What you are asked to do - From the data below, return the exact lines starting at the line containing "positive) 0.429 GPa" and ending at the line containing "PtHgS2 (P3m1) by", both included, and nothing else.

[[ The data open ]]

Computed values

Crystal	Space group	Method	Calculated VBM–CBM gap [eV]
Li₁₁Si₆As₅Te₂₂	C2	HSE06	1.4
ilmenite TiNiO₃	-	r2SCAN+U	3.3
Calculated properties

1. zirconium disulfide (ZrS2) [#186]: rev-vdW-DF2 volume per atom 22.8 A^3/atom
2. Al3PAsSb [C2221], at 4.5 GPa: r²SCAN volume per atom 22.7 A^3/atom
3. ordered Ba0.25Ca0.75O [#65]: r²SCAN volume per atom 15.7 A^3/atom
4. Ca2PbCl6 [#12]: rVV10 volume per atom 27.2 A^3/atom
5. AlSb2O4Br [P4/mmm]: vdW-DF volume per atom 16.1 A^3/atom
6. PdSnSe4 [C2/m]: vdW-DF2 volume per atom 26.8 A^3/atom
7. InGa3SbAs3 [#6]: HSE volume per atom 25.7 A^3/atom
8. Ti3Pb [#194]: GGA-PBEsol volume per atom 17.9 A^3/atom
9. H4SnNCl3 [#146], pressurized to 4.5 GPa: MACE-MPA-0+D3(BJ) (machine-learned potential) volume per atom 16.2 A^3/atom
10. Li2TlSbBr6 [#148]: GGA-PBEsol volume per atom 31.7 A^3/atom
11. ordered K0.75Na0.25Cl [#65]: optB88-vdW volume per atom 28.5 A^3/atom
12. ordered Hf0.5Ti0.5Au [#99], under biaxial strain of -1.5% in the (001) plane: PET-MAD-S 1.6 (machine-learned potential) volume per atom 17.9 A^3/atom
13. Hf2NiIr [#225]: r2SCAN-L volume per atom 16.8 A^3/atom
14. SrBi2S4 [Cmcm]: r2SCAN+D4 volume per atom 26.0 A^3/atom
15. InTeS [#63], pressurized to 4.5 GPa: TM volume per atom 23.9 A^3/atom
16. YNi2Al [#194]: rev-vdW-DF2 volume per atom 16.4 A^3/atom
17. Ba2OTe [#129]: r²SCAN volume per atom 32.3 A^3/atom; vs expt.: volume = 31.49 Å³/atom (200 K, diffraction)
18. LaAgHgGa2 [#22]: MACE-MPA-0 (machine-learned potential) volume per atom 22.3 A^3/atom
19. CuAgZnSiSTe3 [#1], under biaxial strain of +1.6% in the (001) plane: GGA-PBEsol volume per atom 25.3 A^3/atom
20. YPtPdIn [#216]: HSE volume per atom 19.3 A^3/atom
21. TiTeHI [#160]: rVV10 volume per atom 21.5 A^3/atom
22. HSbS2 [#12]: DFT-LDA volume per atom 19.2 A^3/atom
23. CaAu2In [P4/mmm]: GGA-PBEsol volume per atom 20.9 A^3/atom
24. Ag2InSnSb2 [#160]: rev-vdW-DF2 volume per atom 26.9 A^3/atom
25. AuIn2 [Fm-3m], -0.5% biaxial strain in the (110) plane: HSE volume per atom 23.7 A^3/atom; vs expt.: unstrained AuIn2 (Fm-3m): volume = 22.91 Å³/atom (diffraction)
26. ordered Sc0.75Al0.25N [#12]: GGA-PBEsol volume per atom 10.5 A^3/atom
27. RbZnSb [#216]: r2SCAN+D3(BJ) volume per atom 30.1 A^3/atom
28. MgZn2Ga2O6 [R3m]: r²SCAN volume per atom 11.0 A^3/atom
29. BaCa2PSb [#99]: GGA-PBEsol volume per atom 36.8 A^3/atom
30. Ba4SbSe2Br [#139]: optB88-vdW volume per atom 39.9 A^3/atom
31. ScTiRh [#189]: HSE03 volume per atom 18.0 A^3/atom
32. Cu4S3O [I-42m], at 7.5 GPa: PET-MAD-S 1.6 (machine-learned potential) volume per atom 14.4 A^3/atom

[[ The data closed ]]
[[ The data open ]]

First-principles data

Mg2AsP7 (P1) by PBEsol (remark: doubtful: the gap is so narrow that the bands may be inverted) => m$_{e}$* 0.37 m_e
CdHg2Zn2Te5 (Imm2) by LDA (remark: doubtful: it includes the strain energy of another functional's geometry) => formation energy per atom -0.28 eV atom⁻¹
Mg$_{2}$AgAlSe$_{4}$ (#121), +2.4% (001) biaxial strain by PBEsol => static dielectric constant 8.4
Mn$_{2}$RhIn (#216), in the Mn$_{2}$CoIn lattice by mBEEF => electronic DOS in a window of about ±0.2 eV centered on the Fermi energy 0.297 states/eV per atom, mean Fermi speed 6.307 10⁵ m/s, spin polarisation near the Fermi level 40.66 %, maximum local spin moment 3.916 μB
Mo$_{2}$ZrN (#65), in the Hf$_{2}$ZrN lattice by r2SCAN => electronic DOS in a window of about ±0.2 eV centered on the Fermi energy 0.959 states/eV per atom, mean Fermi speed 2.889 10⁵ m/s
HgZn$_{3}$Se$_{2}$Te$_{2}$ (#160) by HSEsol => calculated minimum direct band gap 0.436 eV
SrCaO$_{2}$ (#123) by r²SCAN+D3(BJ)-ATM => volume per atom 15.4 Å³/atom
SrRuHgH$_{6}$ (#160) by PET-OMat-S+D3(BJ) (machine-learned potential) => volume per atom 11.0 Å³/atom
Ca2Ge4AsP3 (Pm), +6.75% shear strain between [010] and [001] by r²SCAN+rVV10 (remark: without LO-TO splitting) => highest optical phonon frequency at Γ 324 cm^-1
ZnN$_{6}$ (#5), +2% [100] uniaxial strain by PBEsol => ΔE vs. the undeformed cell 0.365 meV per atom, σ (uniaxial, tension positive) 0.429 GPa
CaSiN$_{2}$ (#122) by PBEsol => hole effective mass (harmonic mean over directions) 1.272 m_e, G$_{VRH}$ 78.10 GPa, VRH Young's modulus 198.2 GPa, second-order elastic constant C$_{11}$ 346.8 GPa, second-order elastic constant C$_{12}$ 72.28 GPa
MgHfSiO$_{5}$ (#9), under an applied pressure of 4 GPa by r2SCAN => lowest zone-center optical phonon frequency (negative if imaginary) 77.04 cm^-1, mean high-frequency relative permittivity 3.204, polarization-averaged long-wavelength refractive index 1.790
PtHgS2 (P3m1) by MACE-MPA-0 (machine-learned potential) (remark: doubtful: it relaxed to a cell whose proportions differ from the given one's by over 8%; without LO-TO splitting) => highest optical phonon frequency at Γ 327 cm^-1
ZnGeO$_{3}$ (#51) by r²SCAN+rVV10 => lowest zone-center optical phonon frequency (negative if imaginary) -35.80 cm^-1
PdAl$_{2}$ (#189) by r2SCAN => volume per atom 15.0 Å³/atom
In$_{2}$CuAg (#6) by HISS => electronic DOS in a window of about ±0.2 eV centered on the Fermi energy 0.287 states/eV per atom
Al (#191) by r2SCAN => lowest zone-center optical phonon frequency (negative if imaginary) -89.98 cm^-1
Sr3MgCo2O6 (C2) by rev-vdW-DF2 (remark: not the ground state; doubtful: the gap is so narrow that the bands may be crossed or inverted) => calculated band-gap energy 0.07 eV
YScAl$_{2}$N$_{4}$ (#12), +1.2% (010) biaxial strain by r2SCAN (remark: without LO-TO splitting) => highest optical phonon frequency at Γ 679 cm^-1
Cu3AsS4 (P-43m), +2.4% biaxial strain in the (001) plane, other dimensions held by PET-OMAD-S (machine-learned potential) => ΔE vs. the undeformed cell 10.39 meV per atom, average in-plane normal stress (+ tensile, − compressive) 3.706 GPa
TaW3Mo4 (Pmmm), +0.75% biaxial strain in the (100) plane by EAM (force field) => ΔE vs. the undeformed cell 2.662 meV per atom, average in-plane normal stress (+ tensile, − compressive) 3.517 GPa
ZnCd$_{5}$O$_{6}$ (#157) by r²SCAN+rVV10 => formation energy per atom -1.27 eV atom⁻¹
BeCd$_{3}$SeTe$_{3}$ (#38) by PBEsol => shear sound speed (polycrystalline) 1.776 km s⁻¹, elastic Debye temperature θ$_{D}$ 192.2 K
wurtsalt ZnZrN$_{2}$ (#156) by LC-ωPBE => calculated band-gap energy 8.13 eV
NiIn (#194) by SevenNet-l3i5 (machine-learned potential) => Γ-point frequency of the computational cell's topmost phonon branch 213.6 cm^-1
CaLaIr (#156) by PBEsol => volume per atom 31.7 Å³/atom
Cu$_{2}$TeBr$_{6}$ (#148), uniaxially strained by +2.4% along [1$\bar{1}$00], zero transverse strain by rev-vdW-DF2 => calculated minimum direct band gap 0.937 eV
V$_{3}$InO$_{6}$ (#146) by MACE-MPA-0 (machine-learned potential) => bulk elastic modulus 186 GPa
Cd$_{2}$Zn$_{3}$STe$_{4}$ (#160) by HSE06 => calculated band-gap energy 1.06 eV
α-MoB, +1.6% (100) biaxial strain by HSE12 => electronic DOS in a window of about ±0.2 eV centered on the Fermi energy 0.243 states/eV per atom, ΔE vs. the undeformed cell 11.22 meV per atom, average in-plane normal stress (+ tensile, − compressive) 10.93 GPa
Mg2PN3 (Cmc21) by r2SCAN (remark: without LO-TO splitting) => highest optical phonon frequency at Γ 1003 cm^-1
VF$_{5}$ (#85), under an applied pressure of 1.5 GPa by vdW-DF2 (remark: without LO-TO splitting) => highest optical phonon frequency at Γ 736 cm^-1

[[ The data closed ]]
[[ The data open ]]

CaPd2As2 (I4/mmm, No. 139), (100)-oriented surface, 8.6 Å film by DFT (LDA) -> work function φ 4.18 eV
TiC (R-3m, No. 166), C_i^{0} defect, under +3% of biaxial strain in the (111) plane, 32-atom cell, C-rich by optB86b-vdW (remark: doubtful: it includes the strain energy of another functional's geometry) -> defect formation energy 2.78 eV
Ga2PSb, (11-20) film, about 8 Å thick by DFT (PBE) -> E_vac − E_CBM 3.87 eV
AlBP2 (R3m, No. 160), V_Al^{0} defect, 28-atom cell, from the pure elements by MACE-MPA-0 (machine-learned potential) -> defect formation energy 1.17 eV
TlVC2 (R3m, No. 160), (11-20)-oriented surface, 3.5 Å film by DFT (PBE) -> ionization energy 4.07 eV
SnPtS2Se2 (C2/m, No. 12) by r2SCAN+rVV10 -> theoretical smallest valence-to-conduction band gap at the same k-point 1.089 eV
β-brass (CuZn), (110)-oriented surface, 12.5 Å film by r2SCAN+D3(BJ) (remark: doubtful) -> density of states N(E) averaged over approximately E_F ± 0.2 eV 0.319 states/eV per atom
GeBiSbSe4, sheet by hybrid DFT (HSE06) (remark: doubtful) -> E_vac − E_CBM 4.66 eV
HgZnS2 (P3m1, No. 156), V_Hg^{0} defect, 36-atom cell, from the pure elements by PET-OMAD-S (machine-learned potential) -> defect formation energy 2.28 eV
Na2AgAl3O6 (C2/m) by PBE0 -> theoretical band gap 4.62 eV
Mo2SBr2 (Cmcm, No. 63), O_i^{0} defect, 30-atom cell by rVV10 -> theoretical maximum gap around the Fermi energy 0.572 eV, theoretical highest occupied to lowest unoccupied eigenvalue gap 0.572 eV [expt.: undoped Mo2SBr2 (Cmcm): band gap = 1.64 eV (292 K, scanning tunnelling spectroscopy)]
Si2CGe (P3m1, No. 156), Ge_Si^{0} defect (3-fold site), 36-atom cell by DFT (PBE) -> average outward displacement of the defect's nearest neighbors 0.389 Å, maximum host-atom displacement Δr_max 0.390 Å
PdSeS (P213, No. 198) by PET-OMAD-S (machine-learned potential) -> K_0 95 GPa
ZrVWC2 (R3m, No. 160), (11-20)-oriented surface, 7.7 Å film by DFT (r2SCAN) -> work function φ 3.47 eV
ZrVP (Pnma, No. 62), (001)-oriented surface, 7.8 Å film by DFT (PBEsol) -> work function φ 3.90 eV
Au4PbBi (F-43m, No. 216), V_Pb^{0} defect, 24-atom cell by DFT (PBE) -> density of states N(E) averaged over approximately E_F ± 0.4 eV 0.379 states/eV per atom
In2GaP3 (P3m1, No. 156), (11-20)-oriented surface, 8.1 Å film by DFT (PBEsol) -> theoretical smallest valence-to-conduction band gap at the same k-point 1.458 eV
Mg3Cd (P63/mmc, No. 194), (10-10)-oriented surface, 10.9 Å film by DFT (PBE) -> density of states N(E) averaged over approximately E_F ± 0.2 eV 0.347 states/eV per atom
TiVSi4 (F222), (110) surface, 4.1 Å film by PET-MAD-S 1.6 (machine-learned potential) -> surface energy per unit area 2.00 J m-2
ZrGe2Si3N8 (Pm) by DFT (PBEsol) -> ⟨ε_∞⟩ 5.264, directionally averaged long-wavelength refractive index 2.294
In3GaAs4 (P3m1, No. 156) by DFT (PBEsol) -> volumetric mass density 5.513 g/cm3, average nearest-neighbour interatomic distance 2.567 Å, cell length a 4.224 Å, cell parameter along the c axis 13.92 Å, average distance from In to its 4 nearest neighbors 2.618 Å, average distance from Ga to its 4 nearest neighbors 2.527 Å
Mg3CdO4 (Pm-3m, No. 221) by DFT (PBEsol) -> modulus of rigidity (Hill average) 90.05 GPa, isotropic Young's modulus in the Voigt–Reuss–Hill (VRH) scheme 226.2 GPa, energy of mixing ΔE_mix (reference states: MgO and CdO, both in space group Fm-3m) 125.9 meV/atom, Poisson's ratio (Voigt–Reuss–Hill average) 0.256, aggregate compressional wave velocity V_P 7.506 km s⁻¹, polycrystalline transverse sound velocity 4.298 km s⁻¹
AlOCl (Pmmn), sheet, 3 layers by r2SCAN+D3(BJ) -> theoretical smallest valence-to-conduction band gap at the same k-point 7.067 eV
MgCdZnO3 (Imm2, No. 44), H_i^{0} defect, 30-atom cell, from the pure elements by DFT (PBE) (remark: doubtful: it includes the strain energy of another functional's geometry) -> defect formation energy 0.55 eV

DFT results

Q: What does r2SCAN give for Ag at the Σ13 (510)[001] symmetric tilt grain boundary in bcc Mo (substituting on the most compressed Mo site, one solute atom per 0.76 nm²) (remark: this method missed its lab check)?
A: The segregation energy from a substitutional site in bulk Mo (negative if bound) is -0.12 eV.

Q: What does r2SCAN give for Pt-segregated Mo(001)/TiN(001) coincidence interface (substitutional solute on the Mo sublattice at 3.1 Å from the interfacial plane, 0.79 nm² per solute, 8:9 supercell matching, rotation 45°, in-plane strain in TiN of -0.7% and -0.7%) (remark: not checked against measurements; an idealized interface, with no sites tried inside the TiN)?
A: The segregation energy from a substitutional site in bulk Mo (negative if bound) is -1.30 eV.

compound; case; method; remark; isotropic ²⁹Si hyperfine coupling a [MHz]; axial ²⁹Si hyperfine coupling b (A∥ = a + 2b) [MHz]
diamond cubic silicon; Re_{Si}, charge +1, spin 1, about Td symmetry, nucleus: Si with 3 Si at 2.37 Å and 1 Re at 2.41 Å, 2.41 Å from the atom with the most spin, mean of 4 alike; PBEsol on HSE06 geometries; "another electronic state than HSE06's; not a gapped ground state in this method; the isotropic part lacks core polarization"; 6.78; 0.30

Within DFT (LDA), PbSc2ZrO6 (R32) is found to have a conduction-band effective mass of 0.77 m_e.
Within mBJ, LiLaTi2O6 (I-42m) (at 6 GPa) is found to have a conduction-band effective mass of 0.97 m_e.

[[ The data closed ]]

Output of the task -
ZnN$_{6}$ (#5), +2% [100] uniaxial strain by PBEsol => ΔE vs. the undeformed cell 0.365 meV per atom, σ (uniaxial, tension positive) 0.429 GPa
CaSiN$_{2}$ (#122) by PBEsol => hole effective mass (harmonic mean over directions) 1.272 m_e, G$_{VRH}$ 78.10 GPa, VRH Young's modulus 198.2 GPa, second-order elastic constant C$_{11}$ 346.8 GPa, second-order elastic constant C$_{12}$ 72.28 GPa
MgHfSiO$_{5}$ (#9), under an applied pressure of 4 GPa by r2SCAN => lowest zone-center optical phonon frequency (negative if imaginary) 77.04 cm^-1, mean high-frequency relative permittivity 3.204, polarization-averaged long-wavelength refractive index 1.790
PtHgS2 (P3m1) by MACE-MPA-0 (machine-learned potential) (remark: doubtful: it relaxed to a cell whose proportions differ from the given one's by over 8%; without LO-TO splitting) => highest optical phonon frequency at Γ 327 cm^-1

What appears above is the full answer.